▸ **WORK ITEM**: I would like every line of the records below that contains the word "next" copied.

Collected data entries:
______________________________

Computed values

crystal, symmetry, case, functional, remark, result
Ca5Sr3N4F4, "Cm, No. 8", -, SOGGA11, doubtful, hole eff. mass (directional harmonic avg.) 2.604 m₀
GaAuNi2, "Fm-3m, No. 225", -, r2SCAN meta-GGA, -, minimum optical phonon frequency ω_min at the Γ point (imaginary modes negative) 148.5 1/cm
Ga2ScN3, "Imm2, No. 44", -, PET-OMAD-S (machine-learned potential), -, polycrystalline shear modulus in the Voigt-Reuss-Hill approximation 63.42 GPa; E_VRH 168.5 GPa; ν (Hill average) 0.329; longitudinal sound velocity vl (polycrystalline) 6.981 km/s; transverse acoustic velocity vT in polycrystalline form 3.526 km/s; Debye temperature (elastic) 510.1 K
wurtsalt ZnZrN2, P3m1, -, DFT-LDA, -, mean atomic volume 11.6 Å3/atom
Tl3NbO4, Imm2, at 4 GPa, DFT (PBEsol), -, mean atomic volume 18.5 Å3/atom
TiAg3F7, "R3m, No. 160", +1% uniaxial strain along [11-20], r2SCAN meta-GGA, -, mean atomic volume 13.3 Å3/atom
La2InGe3Al4, Amm2, -, HSE06 hybrid DFT, -, heat of formation -0.40 eV per atom
Ga2MgS2Te2, "C2, No. 5", -, HSE06 hybrid DFT, -, incompressibility 35 GPa
HfInSe2, R-3m, -, r2SCAN+SOC, doubtful: it includes the strain energy of another functional's geometry, heat of formation -1.08 eV per atom
Sn2CdPb3Se6, "Amm2, No. 38", -, rev-vdW-DF2, doubtful: it includes the strain energy of another functional's geometry, heat of formation -0.51 eV per atom
GaBNAs, "P-6m2, No. 187", -, SevenNet-0+D3(BJ) (machine-learned potential), doubtful: it relaxed to a cell whose proportions differ from the given one's by over 8%, minimum optical phonon frequency ω_min at the Γ point (imaginary modes negative) -231.8 1/cm
Cd2Mg2STe3, "Cm, No. 8", -, r2SCAN meta-GGA, -, mean atomic volume 31.6 Å3/atom
sodium gallate, "I-42d, No. 122", -1% biaxial strain in the (100) plane, mTASK, -, computed minimum vertical band gap 5.325 eV
Mg2STe, I-42d, at 2 GPa, GW (G0W0@PBEsol), -, computed minimum vertical band gap 3.926 eV
ScY3O, "Pm-3m, No. 221", -, MACE-MPA-0 (machine-learned potential), -, incompressibility 68 GPa
zirconium germanate, "Cmmm, No. 65", at 6 GPa, HSE06 hybrid DFT, -, d_max from Ge to its first coordination shell 1.941 angstrom; ΔV/V0 -2.422 %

formula  space group  system  method  remark  result
In2Ca2SrGe  Cmcm, #63  (010) slab, 5.8 Å film  PET-MAD-S 1.6 (machine-learned potential)  -  surface formation energy 0.46 J/m^2
Ba2BO3Br  P-3m1, #164  -  B1WC  -  theoretical largest eigenvalue gap in the neighborhood of the Fermi level 4.909 eV; theoretical HOMO-LUMO gap 4.909 eV
Al2Co  P4/mmm, #123  Si_{Al}, 1 in 16  r2SCAN+SOC  doubtful: it includes the strain energy of another functional's geometry  substitution energy 0.25 eV
HgCd4Te5  I-4m2, #119  (100) slab, 4.6 Å film  PBEsol  -  electron affinity 3.64 eV
W2NbS4Te2  Cm, #8  2D sheet, 2 layers  rVV10  -  WF 5.45 eV
Rh3V2  Immm, #71  -  r²SCAN  -  N(E) within ~0.2 eV of EF 0.956 states/eV per atom
TiRhPtZn  I-4m2  (100) surface, 8.0 Å film  HSE06  -  theoretical E_gap 0.00 eV
InZnAgTi  P4mm, #99  -  PBEsol  -  N(E) within ~0.4 eV of EF 0.586 states/eV per atom
LaMn2SiN  Cmcm  Bi substituting for Mn, 1 in 12  HSE03  not the ground state  total magnetic moment per cell 34.17 μB; largest atomic spin magnetic moment 3.414 μB
CuGe3As4  Pmn21  Sb substituting for As (site 1 of 3), 1 in 16  r²SCAN  -  N(E) within ~0.4 eV of EF 0.266 states/eV per atom
RbAgS3  C2/c  (001) surface, 3.5 Å film  HSE06  -  theoretical direct band gap 3.131 eV
TiLu2MgO6  P21/c, #14  neutral Li_{i}, 40-atom cell  r²SCAN  -  theoretical largest eigenvalue gap in the neighborhood of the Fermi level 3.658 eV; theoretical HOMO-LUMO gap 0.000 eV
CsCaSbCl6  P312  (11-20) surface, 14.0 Å film  HSE06  -  electron affinity 3.00 eV
Cd2SeTe  Cm, #8  -  HSE06  -  theoretical E_gap 1.31 eV
Co2Pt  Pnma  (100) surface, 5.1 Å film  LDA  -  net magnetization 1.35 μB/atom
In2Pd4La  I4/mmm, #139  (101) slab, 8.7 Å film  r2SCAN+SOC  -  theoretical E_gap 0.00 eV
NiTa3  Pm-3n, #223  -  r²SCAN  -  lattice parameter a 5.064 Å
SrGeSe3  C2/m, #12  (001) slab, 18.8 Å film  MS-B86bl  -  ionization energy 4.91 eV
magnesium chromate (MgCrO4)  C2/m, #12  neutral V_{O} (site 2 of 5), 24-atom cell, from the pure elements  PBEsol  -  energy of formation 3.82 eV
VNbGa4P2O16  I-4, #82  -  PET-OMAD-S (machine-learned potential)  -  bulk modulus B 15 GPa
Zr5Hf3N8  P3m1, #156  Ta_{Zr} (site 2 of 5), 6.67% Ta  r2SCAN+SOC  -  N(E) within ~0.4 eV of EF 0.257 states/eV per atom
GeAs2Te4  R-3m, #166  -  rVV10  -  V/N 29.4 Å³/atom
Bi2Y3LaAsTe  C2/m, #12  -  r²SCAN  -  V/N 30.6 Å³/atom
Au3Pd7  C2/m, #12  -  MACE-MPA-0 (machine-learned potential)  -  V/N 16.2 Å³/atom
BeBaPH  P3m1, #156  (11-20) slab, 9.9 Å film  rVV10+SOC  -  surface formation energy 0.69 J/m^2
Pb3S2Te  P-1, #2  neutral V_{Pb} (next to 3 S and 3 Te), 24-atom cell, from the pure elements  r2SCAN+SOC  doubtful: it includes the strain energy of another functional's geometry  energy of formation 1.86 eV
NiPt3Fe8  Pmmm, #47  neutral V_{Ni}, 48-atom cell, from the pure elements  PBEsol  -  energy of formation 2.02 eV
Sn4In2PdSr2  I4/mmm, #139  neutral In_{Sn}, 36-atom cell, from the pure elements  BEEF-vdW  doubtful: it includes the strain energy of another functional's geometry  energy of formation -0.07 eV
Rb2ReBr6  Fm-3m  (111) surface, 12.1 Å film  r²SCAN  not the ground state  electron affinity 4.04 eV
SnGe7  Pm, #6  P_{Ge} (site 14 of 14), 3.57% P  vdW-DF2  -  N(E) within ~0.4 eV of EF 0.152 states/eV per atom
Cu2CaO3  Pmmn, #59  Pd_{Ca}, 1 in 8  r2SCAN+rVV10  -  N(E) within ~0.4 eV of EF 0.311 states/eV per atom
Sc6As5Se  C2/m, #12  (010) slab, 11.5 Å film  r2SCAN-L  doubtful: it includes the strain energy of another functional's geometry  surface formation energy 1.52 J/m^2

First-principles data

With revPBE+D3, we obtain for Heusler Ni2VSn in Fm-3m (remark: in its own antiferromagnetic order) a magnetic moment per atom of 0.0 μ_B/atom.
With r2SCAN+D4, we obtain for pseudobrookite-type MgTi2O5 a V/N of 11 A^3/atom. As measured, it has a volume of 11.37 Å³/atom (diffraction).
Calculations on AlB2-type LuB2 with rVV10 yield a cell length a of 3.237 Å and a unit-cell parameter c of 3.725 Å. When LuB2 (P6/mmm) is measured, a = 3.246, c = 3.704 Å (hexagonal).
Calculations on La3CuO2S3 in Pnma with r2SCAN0 yield a cell length a of 14.054 Å, a b-axis lattice constant of 3.936 Å and a unit-cell parameter c of 12.543 Å. Measurements on La3CuO2S3 (Pnma) find a = 14.032, b = 3.934, c = 12.521 Å (diffraction, on the paper's own axes).
With r²SCAN, we obtain for Cu2MnAl Heusler alloy in Fm-3m a magnetic moment per atom of 0.9 μ_B/atom. When it is measured, the saturation moment per atom is 1 μB (extrapolated to 0 K).
Calculations on Hg3Se2Br2 in C2/m (geometry from r2SCAN plus rVV10 nonlocal correlation) with HSE06 with spin-orbit coupling yield a calculated direct band gap of 2.39 eV. Measurements on it find a band gap of 2.22 eV (direct).
Calculations on V2AlC MAX phase with revPBE+D3 yield a formation energy of -0.5 eV per atom. As measured, it has a formation enthalpy of -188 kJ/mol (give or take 0.037, at 298 K, from a reaction's equilibrium temperature).
Calculations on β-Ga2Se3 in Cc (on the r2SCAN structure) with PBE0 yield a calculated direct band gap of 2.75 eV. In the lab, it shows a band gap of 1.98 eV (β, 300 K, electrical).
Calculations on Tl6SI4 in P4/mnc with vdW-DF2 yield a formation energy of -0.7 eV per atom. When it is measured, the formation enthalpy is -595 kJ/mol, or -0.561 eV per atom (at 298 K, by electromotive force measurements).
Calculations on B20 FeGe in P213 with HSE06+D3 yield a magnetic moment per atom of 1.2 μ_B/atom. In experiments on it, the net moment is 0.5 μB/atom (on a bulk sample).
With LAK, we obtain for B2 ScCu in Pm-3m a formation energy of -0.2 eV per atom.
With vdW-DF-cx, we obtain for K3B6O10Br in R3m a V/N of 13 A^3/atom. As measured, it has a volume of 13.08 Å³/atom (293 K, diffraction).
Calculations on tetragonal TlInSe2 (geometry from r2SCAN plus rVV10 nonlocal correlation) with PBE0 yield a calculated bandgap energy of 1.7 eV. Experimentally, TlInSe2 (I4/mcm) has a band gap of 1.22 eV (single crystal, 300 K, indirect).
Calculations on ErPO4 in I41/amd with LAK yield a V/N of 12 A^3/atom. As measured, ErPO4 (I41/amd) has a volume of 11.73 Å³/atom (diffraction).
Calculations on Cd2Re2O7 in Fd-3m with r2SCAN+D3 yield a compressional wave velocity vp of 5.84 km s⁻¹, a transverse acoustic velocity of 3.19 km s⁻¹ and a θD of 461 K. Experiment gives Cd2Re2O7 (Fd-3m) a Debye temperature of 458 K.
With r²SCAN, we obtain for Ca3Ga3TaSi2O14 in P321 a stiffness matrix element C66 of 41.0 GPa. Experimentally, it has a C66 of 40.6 GPa (impedance and pulse-echo).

Simulation summary

* rhombohedral B2NP(11-20) surface [R3m, no. 160], 8.7 Å thick layer: HSE06 computed minimum direct energy gap 1.848 eV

crystal & symmetry & case & method & remark & result & experiment \\
\hline
Ag7Al3 & P-1 & Pb substituting for Al (next to 12 Ag), 1 in 9 & vdW-DF2 & doubtful: it includes the strain energy of another functional's geometry & substitution energy 0.69 eV & - \\
CoSi4 & P3121 & neutral Si vacancy (site 2 of 3), 30-atom cell & HSE & doubtful: the average over energy may be far from the value at the Fermi level itself, and can even change the other way & DOS near EF (about ±0.4 eV) 0.187 states/eV per atom & - \\
Cu2ZnSiS3Te & Cm & - & r²SCAN & doubtful & reciprocal of the direction-averaged inverse hole effective mass 0.758 m_0 & - \\
molybdenum oxytrichloride (MoOCl3) & C2 & neutral Cl vacancy (site 1 of 3), 30-atom cell & BEEF-vdW & - & net spin magnetic moment per cell 7 μ_B; largest atomic spin magnetic moment 1.091 μ_B & - \\
MgIn2SnAs4 & I-42m & Ag substituting for Mg, 1 in 5 & GGA-PBEsol & - & computed E_LUMO − E_HOMO 0.000 eV & - \\
Ba2Pb4HfO8 & I4/mmm & - & HSE & doubtful: the cell and its end members may not have kept one structure & enthalpy of mixing ΔH_mix from the Fm-3m end members Ba6HfO8 and Pb6HfO8 -11.99 meV per atom & - \\
Ti4Nb3N7 & C2/m & neutral N vacancy (site 4 of 4), 42-atom cell, from the pure elements & r²SCAN & - & E_f 2.58 eV & - \\
GeCu2O4 & C2/c & - & HSE03 & - & computed maximum bandgap in the neighbourhood of the Fermi energy 2.917 eV; computed E_LUMO − E_HOMO 2.917 eV; largest atomic spin magnetic moment 0.760 μ_B & GeCu2O4 (I41/amd): ordered moment 0.89 μB (for Cu, 2 K, neutron powder diffraction) \\
kotulskite (PdTe) & P63/mmc & Ru substituting for Pd, 1 in 16 & r2SCAN+SOC & - & substitution energy 0.71 eV & - \\
CaLaSe2 & I41/amd & substitutional Br impurity at the Se site, 1 in 16 & r2SCAN+SOC & doubtful: it includes the strain energy of another functional's geometry & substitution energy 1.31 eV & - \\
Y7Au2Te2 & Imm2 & neutral Y vacancy (next to 3 Te), 33-atom cell, from the pure elements & MACE-MPA-0 (machine-learned potential) & - & E_f 1.63 eV & - \\
Sr2PdGa10 & I4/mmm & (101) surface, 4.3 Å film & PET-OMAD-S (machine-learned potential) & - & specific surface energy 0.82 J m⁻² & - \\
RbTlCdSe2(010) slab & C2/m & 8.8 Å film & PBEsol+D3(BJ) & - & electron affinity χ 2.12 eV & - \\
Pd2SbTe3 & P-3 & Bi substituting for Sb, 1 in 6 & BLYP & doubtful: it includes the strain energy of another functional's geometry & substitution energy -0.07 eV & - \\
Nb5Al & C2/m & substitutional Sn impurity at the Al site, 1 in 4 & r²SCAN & - & a-axis lattice constant 4.514 Å; b 13.74 Å; cell parameter along the c axis 3.455 Å; average distance from the dopant site to its 14 nearest neighbors 3.068 Å; lattice volume change on a per-atom basis 1.209 % & - \\
Y2PdGe & Amm2 & - & PBEsol+DMFT & - & largest long-lived d-shell local moment in the paramagnetic state 0.000 μ_B; largest equal-time local magnetic moment of any d shell 0.764 μ_B; quasiparticle mass enhancement 1.003 & - \\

Compound  Space group  Case  Method  Result
ScHf$_{4}$N$_{4}$  I4/m  -  Ziman's formula (on r2SCAN's electron-phonon coupling, with PBEsol's spin-orbit correction)  relative increase in electron-phonon resistivity with temperature at 300 K in r²SCAN (spin-orbit correction included, if any) 0.437 % per K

______________________________

▸ **TASK RESPONSE**:
Pb3S2Te  P-1, #2  neutral V_{Pb} (next to 3 S and 3 Te), 24-atom cell, from the pure elements  r2SCAN+SOC  doubtful: it includes the strain energy of another functional's geometry  energy of formation 1.86 eV
Ag7Al3 & P-1 & Pb substituting for Al (next to 12 Ag), 1 in 9 & vdW-DF2 & doubtful: it includes the strain energy of another functional's geometry & substitution energy 0.69 eV & - \\
Y7Au2Te2 & Imm2 & neutral Y vacancy (next to 3 Te), 33-atom cell, from the pure elements & MACE-MPA-0 (machine-learned potential) & - & E_f 1.63 eV & - \\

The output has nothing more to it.